So, did you see the news over the weekend?
Trump actually pulled the trigger on capturing Nicolás Maduro and his wife in a middle-of-the-night extraction.
Honestly, the first thing that hits you is just how wild the mission was. Pulling something like that off with zero American casualties is a massive win for the Special Forces involved. You have to give credit where it’s due—that is some high-level execution.
But man, I’m feeling pretty torn about the whole thing.
On one side, Maduro isn’t exactly a guy you root for. He’s a classic autocrat who’s been tied to the international drug trade while his country crumbled. Millions of people have fled Venezuela as refugees, and the oil industry—which should be the country's backbone—is running at maybe 25% capacity because of total mismanagement and the fact that Maduro was a global pariah. Seeing him gone could potentially unlock a better life for millions of people and stabilize the whole region.
On the other hand... what’s the actual plan now?
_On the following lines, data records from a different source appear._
r2SCAN run on non-crystalline InGaZnO₄ formed by cooling at 3 kelvin per picosecond, Zn atom (neighbours O at 1.86, 1.91 and 2.00 Å; nearest metal Ga at 2.82 Å; 1.96 Å from the defect) at an O vacancy (charge +1; the missing O was bonded to 2 In, 1 Ga and 1 Zn; nearest metals Ga at 1.5 Å, Zn at 2.0 Å, In at 2.1 Å, In at 2.6 Å and Zn at 3.3 Å) (remark: not checked against measurements; a learned potential made the glass; the isotropic part lacks core polarization; this form is never the stable one in HSE06) finished: isotropic ⁶⁷Zn hyperfine coupling = 95.0 MHz, principal ⁶⁷Zn hyperfine value (smallest in size) = 85.0 MHz, principal ⁶⁷Zn hyperfine value (middle in size) = 89.0 MHz, principal ⁶⁷Zn hyperfine value (largest in size) = 112 MHz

With r2SCAN, we obtain for the marcasite-type CoSe2(010) surface (17.2 Å thick film) a surface energy of 0.4 J/m². With PBEsol, we obtain for the hexagonal Hf3IrAu2Al3(10-10) surface in P-62m, #189 (5.8 Å thick film) a surface energy of 2.1 J/m². Calculations on the trigonal AgMnSe2(10-10) surface in P-3m1, #164 (13.0 Å thick film) with r2SCAN yield a surface energy of 0.4 J/m². Calculations on the cubic Mn2FeGa(110) surface in Fm-3m, #225 (4.1 Å thick film) with PBEsol yield a surface energy of 2.3 J/m². Calculations on the orthorhombic K2PdS2(100) surface in Pbam, #55 (6.8 Å thick film) with PET-OMAD-S (machine-learned potential) yield a surface energy of 0.2 J/m². Calculations on the rhombohedral LiMgH3(11-20) surface in R-3, #148 (7.4 Å thick film) with vdW-DF-cx (remark: doubtful: it includes the strain energy of another functional's geometry) yield a surface energy of 0.7 J/m². With LDA, we obtain for the monoclinic Mg8In3(100) surface in C2/m, #12 (9.6 Å thick film) (remark: doubtful: it includes the strain energy of another functional's geometry) a surface energy of 0.9 J/m². Calculations on the monoclinic Ir2O2F3(110) surface in C2/c, #15 (8.7 Å thick film) with PBEsol yield a surface energy of 1.6 J/m². Calculations on the tetragonal MgSc2Fe(110) surface in P4/mmm, #123 (6.6 Å thick film) with HSEsol (remark: doubtful: it includes the strain energy of another functional's geometry) yield a surface energy of 1.8 J/m². With r²SCAN+SOC, we obtain for the (11-20) surface of Zr2TaMoC4 in R3m (8.0 Å film) (remark: doubtful: it includes the strain energy of another functional's geometry) a surface energy of 3.0 J/m². Calculations on the rhombohedral ZrInSeS(11-20) surface in R3m, #160 (3.6 Å thick film) with r2SCAN yield a surface energy of 0.5 J/m². With vdW-DF-C09, we obtain for the orthorhombic Mg5VRh6(010) surface in Cmmm, #65 (12.9 Å thick film) (remark: doubtful: it includes the strain energy of another functional's geometry) a surface energy of 1.8 J/m². With SCAN+rVV10, we obtain for the tetragonal Mg3BN3(110) surface in P4/mmm, #123 (10.9 Å thick film) (remark: doubtful: it includes the strain energy of another functional's geometry) a surface energy of 1.0 J/m². Calculations on the hexagonal Mg5Zn(11-20) surface in P-6m2, #187 (4.7 Å thick film) with PBEsol yield a surface energy of 0.8 J/m². With HISS, we obtain for the monoclinic TlInF3(010) surface in C2/m, #12 (6.5 Å thick film) (remark: doubtful: it includes the strain energy of another functional's geometry) a surface energy of 0.3 J/m². With r2SCAN, we obtain for the orthorhombic TiTaMo2(001) surface in Cmcm, #63 (6.7 Å thick film) a surface energy of 2.6 J/m². With PBEsol, we obtain for the (010) surface of BaAuSbSe3 in P21/m (6.1 Å film) a surface energy of 0.5 J/m². With HSE06, we obtain for the tetragonal MgNi2Si2(100) surface in I4/mmm, #139 (9.5 Å thick film) (remark: doubtful: it includes the strain energy of another functional's geometry) a surface energy of 1.4 J/m². Calculations on the (0001) surface of TiMo4 in R-3m (9.1 Å film) with PET-OMAD-S (machine-learned potential) yield a surface energy of 3.0 J/m². With r2SCAN, we obtain for the hexagonal CaAuAs(11-20) surface in P-6m2, #187 (6.5 Å thick film) a surface energy of 0.8 J/m². With r²SCAN+SOC, we obtain for the (11-20) surface of PtB in P-3m1 (7.7 Å film) (remark: doubtful: it includes the strain energy of another functional's geometry) a surface energy of 1.9 J/m². Calculations on the orthorhombic Au6Cu5(001) surface in Immm, #71 (17.8 Å thick film) with PBEsol yield a surface energy of 1.4 J/m². With HSE06, we obtain for the (11-20) surface of Sr2SbBr in R-3m (9.5 Å film) a surface energy of 0.5 J/m². Calculations on the orthorhombic Mg3LaY2Ir3(010) surface in Amm2, #38 (18.8 Å thick film) with HSE12 (remark: doubtful: it includes the strain energy of another functional's geometry) yield a surface energy of 1.3 J/m².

First-principles data

Nb₄CrCu₈Y₃Sr₈O₃₂ [Cm] / r2SCAN+U / volume per atom 12 A^3/atom
Fe₄Sc₄Ge₇ [I4/mmm] / r²SCAN / volume per atom 16 A^3/atom
Hf2ZrN2 [R-3m], (01-15) surface / r²SCAN / adsorption energy of intact H₂ (r²SCAN) -0.18 eV
Pt₃CaBa₂O₆ [Fmmm] / HSE06 / theoretical E_gap 2.3 eV
Ni₃Fe₂ [P4/mmm] / r²SCAN / volume per atom 11 A^3/atom
SnTiO₄ [Cmmm] / an optimally tuned hybrid (PBE-based) / tuned short-range exact-exchange mixing parameter 24.0 % / Wannier spread Ω of the orbital used for tuning 0.95 Å²
TiCu₃RbSe₄ [P4̄3m] / HSE06 / theoretical direct band gap 2.96 eV / theoretical E_gap with SO coupling 2.37 eV
HgYCsSe₃ [Cmcm] / r2SCAN+rVV10 / shear modulus μ 18 GPa / Young's modulus 45 GPa
Zn₁₅PbGe₁₆O₄₈ [R3] / r²SCAN / electron effective mass in the lightest direction 0.35 m₀ / electron effective mass in the heaviest direction 0.38 m₀ / energy of the next band above the CBM at the same k-point, relative to the CBM 2.23 eV / minimum energy separation to the next conduction band for states near the CBM 1.94 eV / energy separation between the CBM and the opposite-spin conduction band edge 0.00 eV / lowest hole effective mass in any crystal direction 4.96 m₀
Ac₂Ge₂Te [R3̄m], neutral Te-site vacancy / r2SCAN+rVV10 / net magnetic moment of the vacancy supercell relative to the pristine supercell 0.00 Bohr magnetons
pyroxene CoCaGe₂O₆ / r2SCAN+U / bulk modulus 109 GPa
Ce₅CO₄ [I4/m] / r²SCAN (remark: the magnetic order is undecided) / largest site-resolved magnetic moment 0.75 Bohr magnetons / saturation magnetic polarisation J_s 0.00 T / abs((N_↑ − N_↓)/(N_↑ + N_↓)) at E_F 0.00 %
RhMnGe (121) surface [Ima2] / r²SCAN / surface energy 1.6 J/m2
Sr4Ru3O10 [Cmce] / r²SCAN (remark: the magnetic order is undecided) / largest site-resolved magnetic moment 1.19 Bohr magnetons / saturation magnetic polarisation J_s 0.32 T / abs((N_↑ − N_↓)/(N_↑ + N_↓)) at E_F 100 % / min(E_non-FM) − E_FM 1 meV per magnetic atom
wolframite-type manganese(II) molybdate / r2SCAN+U+rVV10 / ρ 5.26 g/cm³ / E_hull (compound itself excluded from the hull) -83 meV atom⁻¹; vs lab value: MnMoO4 (C2/m): density 4.05 g/cm³
6H hexagonal perovskite Ta₂SrBa₃O₉ / HSE06 / theoretical direct band gap 5.75 eV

This was a totally unilateral move. No Congressional approval, no heads-up. It feels like we’re entering this “law of the jungle” era where superpowers can just snatch foreign leaders whenever they want. It sets a “might makes right” precedent that could really bite us—or the rest of the world—down the road.
It’s also a bit ironic. Trump originally got elected (in part) because people were tired of us playing “world police” in places like Iraq and Afghanistan. Now, here we are, potentially diving back into the nation-building game in Venezuela.
Don't get me wrong—I’m not a total pacifist. If there’s a bad actor hurting Americans and their own people, sometimes doing something is better than doing nothing, especially if they were given plenty of “off-ramps” and ignored them. I still like to think America is a force for good in the world.
But in life (and in business), the “good idea” is only about 10% of the battle. The other 90% is the follow-through. I always joke that I’ll have a “good idea” and then spend the next five years of my life actually trying to make it work. You can't run a country from a boardroom thousands of miles away.
The real question is: Are we actually going to stick around for the next 5 to 10 years to make sure life on the ground actually gets better for Venezuelans? Or are we just going to leave a power vacuum?
I have a feeling Trump will be long gone by the time we actually know if this worked, while millions of people will be left living with the consequences. Time will tell, I guess.